[Numpy-discussion] [ANN] Nanny, faster NaN functions

Fri Nov 19 22:42:33 EST 2010

On Fri, Nov 19, 2010 at 7:19 PM, Charles R Harris
<charlesr.harris at gmail.com> wrote:
>
>
> On Fri, Nov 19, 2010 at 1:50 PM, Keith Goodman <kwgoodman at gmail.com> wrote:
>>
>> On Fri, Nov 19, 2010 at 12:29 PM, Keith Goodman <kwgoodman at gmail.com>
>> wrote:
>> > On Fri, Nov 19, 2010 at 12:19 PM, Pauli Virtanen <pav at iki.fi> wrote:
>> >> Fri, 19 Nov 2010 11:19:57 -0800, Keith Goodman wrote:
>> >> [clip]
>> >>> My guess is that having separate underlying functions for each dtype,
>> >>> ndim, and axis would be a nightmare for a large project like Numpy.
>> >>> But
>> >>> manageable for a focused project like nanny.
>> >>
>> >> Might be easier to migrate the nan* functions to using Ufuncs.
>> >>
>> >> Unless I'm missing something,
>> >>
>> >>        np.nanmax -> np.fmax.reduce
>> >>        np.nanmin -> np.fmin.reduce
>> >>
>> >> For `nansum`, we'd need to add an ufunc `nanadd`, and for
>> >> `nanargmax/min`, we'd need `argfmin/fmax'.
>> >
>> > How about that! I wasn't aware of fmax/fmin.
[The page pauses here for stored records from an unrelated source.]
DFT results

| Compound | Space group | System | Method | Remark | Result |
|---|---|---|---|---|---|
| AlCl3 on the fluorinated (001) surface of monoclinic HfO2 carrying 7.6 bridging F atoms per nm² | - | undissociated, 0.95 molecules/nm² | r2SCAN+rVV10 | one of several forms of this termination; the surface is metastable, as it has a lower form | surface preparation energy (distortion to the adsorption geometry) 0.78 eV; adsorbate contribution to the deformation energy 0.81 eV; interaction term of the adsorption energy, with adsorbate and surface in their deformed geometries -4.01 eV; nonlocal correlation contribution to the adsorption energy (dispersion) -0.43 eV; zero-point vibrational energy difference upon adsorption 0.04 eV; maximum adsorbate vibrational wavenumber (harmonic approximation) 784 cm⁻¹ |
| zinc-blende GaAs | - | interstitial Ir atom, spin magnetic moments of 1 and 2 μB in charge states +2 and +1, respectively | HSE06 | the spin is unsure | (2+/+) CTL above the VBM 0.16 eV; (2+/+) CTL below the CBM 1.19 eV |
| CHF3 adsorbed on hydroxylated m-ZrO2(-111), 4.5 bridging OH nm⁻² | - | undissociated, 0.75 molecules/nm² | HSE06-D3//r2SCAN+rVV10 | not checked against measurements | adsorption energy (negative if bound) -0.52 eV |
| bare W(110) | - | surface W atom (bonded to H and 10 W, and to Si of the adsorbate; level with the adsorbate-free surface's top heavy atom) beside reacted SiHCl3 (split into Cl2HSi (on W) and Cl (on W)), coverage 0.88 per nm² | r2SCAN+rVV10 | other products may be lower | W-H bond distance 1.83 Å; smallest bonded W–W distance 2.70 Å; W-W bond length (max) 3.23 Å; tungsten–silicon bond distance to the adsorbate 2.48 Å |
| aqueous etching reaction in which HF acts with ethanoic acid to split the Si–N bond of Si(NH2)2F-NHSiH3 (a model cluster for Si3N4) | - | reactants plus 3 explicit H2O, preformed etchant complex conc. 1 M, associative mechanism | r2SCAN-D4/SMD//B3LYP-D4 | this method missed its lab check; the change with temperature is unreliable; probably overstates the barrier, as another protonated group would leave first; ωB97M-V's Si-N barriers are far below those from measured etch rates | per-bond log10 TST rate (rate in s⁻¹) for 1 M preassociated etchant at T = 80 °C 5.9 |
| elementary step CpAl(CH3CH(CH2)CH3)2* → CpAl(CH3CH(CH2)CH3)* + CH3CH(CH2)CH3* over Al3Sc(111) with mixed Al/Sc termination | - | - | harmonic transition-state theory on optB88-vdW//rev-vdW-DF2 | the same calculation in rev-vdW-DF2 missed its lab check on barriers | 200 °C forward rate constant, log10(k/s⁻¹) 6.9; 300 °C forward rate constant, log10(k/s⁻¹) 7.9; 400 °C forward rate constant, log10(k/s⁻¹) 8.6; common logarithm of the rate constant of the back reaction in s⁻¹ per site, at 300 °C and unit coverages 6.4; log10 of the reactive sticking coefficient at 300 °C 0.0 |
| amorphous In-Ga oxide (In:Ga = 2:1) | - | O atom (bonded to 3 In and 1 Ga; 3.83 Å from the defect) at interstitial H (charge -1; as H on metal; nearest metals Ga at 1.8 Å, In at 1.8 Å, In at 2.9 Å, Ga at 3.0 Å and Ga at 3.3 Å) | HSE06 on r2SCAN geometries | such values missed their lab check; a learned potential made the glass; usually not the lowest form at this charge | oxygen-17 quadrupolar coupling C_Q -1.63 MHz |
| Mo(110), with half a layer of O in threefold hollows (2×1) | - | intact adsorbed TiCl4, coverage 0.89 per nm² | r2SCAN on r2SCAN+rVV10 geometries | partly dissociated, with a bond stretched by over 18%; at best metastable, as a reacted form is lower | work function after adsorption 5.53 eV |
| CH3N(CH3)CH2CN(CH3)CH3_ads on nickel (111) | - | - | RPBE//rev-vdW-DF2 | the same calculation in rev-vdW-DF2 missed its lab check | formation energy relative to CH4(g), NH3(g) and H2(g) 8.24 eV |
| Si-H oxidation in Si(GeH3)2(OH)-H (SiGe model cluster) by CH3COOOH(aq) | - | 3 additional explicit water molecules, 1 M etchant, stepwise oxidation | PBE0-D3(BJ)/SMD//B3LYP-D4 | this method missed its lab check; the change with temperature is unreliable | common logarithm of the transition-state theory (TST) rate per bond per second in 1 molar etchant at 80 °C -1.1 |
| amorphous InGaZnO4 of low density (5.24 g/cm³) | - | O atom (neighbours Ga at 1.83 Å (which has 4 O), Zn at 2.02 Å (4 O), In at 2.08 Å (5 O); 2.63 Å from the defect) at interstitial H (charge -1; as H on metal; nearest metals Ga at 1.5 Å, Ga at 2.8 Å, Zn at 3.0 Å, Ga at 3.1 Å and Zn at 3.7 Å) | r2SCAN | such values missed their lab check; a learned potential made the glass; usually not the lowest form at this charge | oxygen-17 quadrupolar coupling C_Q 4.05 MHz; asymmetry parameter η of the electric field gradient tensor 0.72 |
| insertion channel of the gas-phase SiF2 + SiCl4 reaction leading to SiCl3SiClF2 | - | - | transition-state theory with Eckart tunneling on PBE0-D3(BJ)//ωB97X-D3(BJ) | the same calculation in ωB97M-V missed its lab check on rates; may be far slower at low pressure | log₁₀ of the second-order rate constant (cm³ molecule⁻¹ s⁻¹) in the infinite-pressure limit at 100 °C -21.7; log₁₀ of the second-order rate constant (cm³ molecule⁻¹ s⁻¹) in the infinite-pressure limit at 200 °C -20.1; log₁₀ of the second-order rate constant (cm³ molecule⁻¹ s⁻¹) in the infinite-pressure limit at 300 °C -19.1; log₁₀ of the second-order rate constant (cm³ molecule⁻¹ s⁻¹) in the infinite-pressure limit at 400 °C -18.3 |
| aqueous-phase reaction between HF and Si(OH)3(NH2) forming NH3 and SiF(OH)3 | - | in pure water, 1 M undissociated molecules, continuum solvation only | PBE0-D3(BJ)/SMD//B3LYP-D4 | checked against only a few measurements; the continuum hydrates HF too weakly | free energy of reaction ΔGr (T = 25 °C) -75.1 kJ mol⁻¹ |
| Ru_i in amorphous Si4O5N2 | - | q = +3, midgap Fermi level, mean over the most stable site in each supercell | DD-PBE0 on r2SCAN geometries | not checked against measurements; a learned potential made the glass | incorporation energy relative to an isolated Ru atom 2.51 eV |
| amorphous SiO2 with 4.1 OH/nm² | - | (diethylamino)trimethylsilane adsorbed, surface cell area 1.45 nm² | HSE06-D3(BJ)//r2SCAN+rVV10 | not checked against measurements; one patch of a glass that a learned potential made; the slab has a lower form | ΔE_ads for the molecularly adsorbed state (negative = stable) -1.11 eV |
| clean C54-TiSi2(001) | - | reaction MoCl5 → MoCl4* + Cl* at a full inhibitor layer of acetic acid (bound by AcOH → C2H3O2* + H*; 3.2 per nm²), surface cell area 1.57 nm² | r2SCAN+rVV10 | an unconfirmed saddle; the slab has a lower form | transition-state Bader charge of the reacting Ti atom 1.46 e; transition-state Bader charge of the reacting Si atom -0.12 e; transition-state Bader charge of the reacting Mo atom 1.46 e; transition-state Bader charge of the reacting Cl atom -0.61 e |
| BaHg | Pm-3m, cubic | after r2SCAN structural relaxation | LAK | - | product of bulk resistivity and electron mean free path, ρ₀λ, for constant mean free path 14.3 ×10⁻¹⁶ Ω m² |
| wurtzite GaN | P63mc | Ga on N's site, charge +1, spin 3/2, about C3v symmetry, nucleus: Ga with 4 N at 1.92 to 1.95 Å, 4.99 Å from the atom with the most spin, mean of 6 alike | r2SCAN on HSE06 geometries | - | ⁶⁹Ga quadrupole coupling constant -7.64 MHz; atomic spin population (Voronoi partitioning) 0.008 electrons |
| an O vacancy near the interface of orthorhombic Hf0.5Zr0.5O2(100) on amorphous SiO2 | - | 0.3 Å into the orthorhombic Hf0.5Zr0.5O2 from interface 1 | r2SCAN | one site in one model; shallow levels aren't counted | thermodynamically stable charge state at EF = E_VBM of orthorhombic Hf0.5Zr0.5O2 2 e; stable charge q for EF at the CBM of orthorhombic Hf0.5Zr0.5O2 -2 e |
| amorphous phase of In-Ga-Zn-O with 3:2:1 cation stoichiometry | - | Ga atom (bonded to 4 O; 2.60 Å from the defect) at an O vacancy (charge +2; the missing O was bonded to 2 In and 1 Ga; nearest metals In at 2.0 Å, In at 2.4 Å, Ga at 2.6 Å, Ga at 3.0 Å and Ga at 3.4 Å) | LAK on r2SCAN geometries | such values missed their lab check; a learned potential made the glass | ⁷¹Ga quadrupolar coupling constant C_Q 22.4 MHz |
| one Na atom on free-standing pristine monolayer 1H-NbS2 | - | at the transition state for passing through | rev-vdW-DF2 | - | d⊥ from the sheet mid-plane 0.75 Å; Bader charge on the Na atom 0.79 e; Hirshfeld magnetic moment of Na 0.00 μ_B; total magnetisation 0 μ_B; shortest Na-S distance 2.43 Å; shortest Na-Nb distance 2.83 Å |
| gaseous BiI3 in the saturated vapor over solid BiI3 | - | layered, space group R-3, Z = 2 per primitive cell | rev-vdW-DF2 | this method missed its lab check on differences between like compounds; melting and decomposition are ignored; this functional's sublimation energies depend on the pseudopotentials | amount fraction at the temperature at which the equilibrium vapour pressure is 1 Torr 1 |
| gas-phase reaction InH2(hmds) → InH2 + hmds | - | hmds: bis(trimethylsilyl)amido | a collision-limit estimate on CCSD(T)//PBE0-D3(BJ) | not checked against measurements | log10 of an upper bound on the high-pressure rate constant in s⁻¹ at 200 °C -19.8; log10 of an upper bound on the high-pressure rate constant in s⁻¹ at 300 °C -13.0; log10 of an upper bound on the high-pressure rate constant in s⁻¹ at 400 °C -8.3 |
| surface step CH2CH* + O* → C2H2* + OH* on the (111) face of iridium | - | - | RPBE//rev-vdW-DF2 | not checked against measurements | surface reaction energy ΔE, each adsorbate in its own cell -0.09 eV |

Yes, I'd like a nanadd,
>> > please.
>> >
>> >>> arr = np.random.rand(1000, 1000)
>> >>> arr[arr > 0.5] = np.nan
>> >>> np.nanmax(arr)
>> >   0.49999625409581072
>> >>> np.fmax.reduce(arr, axis=None)
>> > <snip>
>> > TypeError: an integer is required
>> >>> np.fmax.reduce(np.fmax.reduce(arr, axis=0), axis=0)
>> >   0.49999625409581072
>> >
>> >>> timeit np.fmax.reduce(np.fmax.reduce(arr, axis=0), axis=0)
>> > 100 loops, best of 3: 12.7 ms per loop
>> >>> timeit np.nanmax(arr)
>> > 10 loops, best of 3: 39.6 ms per loop
>> >
>> >>> timeit np.nanmax(arr, axis=0)
>> > 10 loops, best of 3: 46.5 ms per loop
>> >>> timeit np.fmax.reduce(arr, axis=0)
>> > 100 loops, best of 3: 12.7 ms per loop
>>
>> Cython is faster than np.fmax.reduce.
>>
>> I wrote a cython version of np.nanmax, called nanmax below. (It only
>> handles the 2d, float64, axis=None case, but since the array is large
>> I don't think that explains the time difference).
>>
>> Note that fmax.reduce is slower than np.nanmax when there are no NaNs:
>>
>> >> arr = np.random.rand(1000, 1000)
>> >> timeit np.nanmax(arr)
>> 100 loops, best of 3: 5.82 ms per loop
>> >> timeit np.fmax.reduce(np.fmax.reduce(arr))
>> 100 loops, best of 3: 9.14 ms per loop
>> >> timeit nanmax(arr)
>> 1000 loops, best of 3: 1.17 ms per loop
>>
>> >> arr[arr > 0.5] = np.nan
>>
>> >> timeit np.nanmax(arr)
>> 10 loops, best of 3: 45.5 ms per loop
>> >> timeit np.fmax.reduce(np.fmax.reduce(arr))
>> 100 loops, best of 3: 12.7 ms per loop
>> >> timeit nanmax(arr)
>> 1000 loops, best of 3: 1.17 ms per loop
>
> There seem to be some odd hardware/compiler dependencies. I get quite a
> different pattern of times:
>
> In [1]: arr = np.random.rand(1000, 1000)
>
> In [2]: timeit np.nanmax(arr)
> 100 loops, best of 3: 10.4 ms per loop
>
> In [3]: timeit np.fmax.reduce(arr.flat)
> 100 loops, best of 3: 2.09 ms per loop
>
> In [4]: arr[arr > 0.5] = np.nan
>
> In [5]: timeit np.nanmax(arr)
> 100 loops, best of 3: 12.9 ms per loop
>
> In [6]: timeit np.fmax.reduce(arr.flat)
> 100 loops, best of 3: 7.09 ms per loop
>
>
> I've tweaked fmax with the reduce loop option but the nanmax times don't
> look like yours at all. I'm also a bit surprised that
> you don't see any difference in times when the array contains a lot of nans.
> I'm running on AMD Phenom, gcc 4.4.5.

Ubuntu 10.04 64 bit, numpy 1.4.1.

Difference in which times? nanny.nanmax with and wintout NaNs? The
code doesn't explictily check for NaNs (it does check for all NaNs).
It basically loops through the data and does:

allnan = 1
ai = ai[i,k]
if ai > amax:
    amax = ai
    allnan = 0

I should make a benchmark suite.